02/03/2012

Lighting

Here I have created a cliff face which my final glider will take off from.


I created a sea which backs onto the cliff face. To do this I made a simple box in the shape of a rectangle for the cliff face which I then changed into an editable poly to change the vertices so it looked like a cliff edge. i then duplicated the cliff edge which I then moved up a small amount to make the grass top which I then added grass material to the top and a cliff face texture to the bottom.
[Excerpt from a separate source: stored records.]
DFT results

According to DFT (PBEsol), AsSO3F [#11] has a mean As-site bond distance (CN = 7) of 2.397 angstrom.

Calculated properties

crystal	symmetry	system	method	result
(100)-oriented ordered Mg<sub>0.75</sub>Cd<sub>0.25</sub>Te surface	P-43m, cubic	outermost layer Mg (out of MgCd), subsurface 2 Te, from the bulk band edges	HSE06	electron affinity χ 4.5 eV
Ti2S3	C2/m	(010) surface, ending in TiS2 over Ti2S2	r2SCAN	E<sub>surf</sub> 0.6 J/m2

We ran rev-vdW-DF2 on adsorbed CHCHCC on the Si-terminated (011) facet of PtSi (axes chosen so that b < a < c) and found that its net Bader charge of the adsorbate is -1.47 e, its work function change upon adsorption at one adsorbate per 1.58 nm² is -0.20 eV and its highest adsorbate normal-mode frequency (harmonic approximation) is 3058 cm^-1.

Once I had done this I had to create a sea. for this I made a plane and then in the material editor I used simple mapping techniques like bump and reflection to create the sea texture. For the colour I changed the ambient, diffuse and specular colour settings to different shades of blue going from a dark ambient blue to a light specular blue. To get the reflection off the water I added to simple target spot lights to the model which when rendered gave me a light reflection off the sea.

Glider

Da Vinci's glider is the invention I have decided to recreate within 3ds max. Through real life experiments and mistakes Da Vinci learned the difficulty of realizing his great dream of flying in a machine powered by human propulsion, and turned his talents toward the problem of gliding flight. In the glider drawing to the left has the flyer's position studied at the point where he is balanced through movements of the lower part of the body. The wings, modelled upon those of bats and birds of large wingspans, are fixed on the inboard portion (next to the flyer), and mobile at the external portion. This part of the wing in fact can be moved by the flyer by a control cable connected to handles. Leonardo arrived at this solution by studying the wing structure of birds and observing that the inboard part of their wings move more slowly than the outboard, and that therefore serve to thus sustain themselves and produce forward thrust. In his notes Leonardo describes the position of the flier’s arms and legs, which – with the help of ropes – can move the wing so that it cleaves the air edgeways when moved forward, and surface-ways when moved back. This is the glider that uses these ideas and which I am going to incorporate into my model. 
 There were various materials available during the 15th Century. Fabrics such as Silk and a fabric called Fustian would of been the fabric used for the wings. During the 15th Century there were many woods available to Da vinci such as maple wood, walnut wood, ebonized wood and fruit wood. I will be incorporating the look and texture of futian for the wings and maple wood for the structure as maple wood was available to Europe during the 15th Century.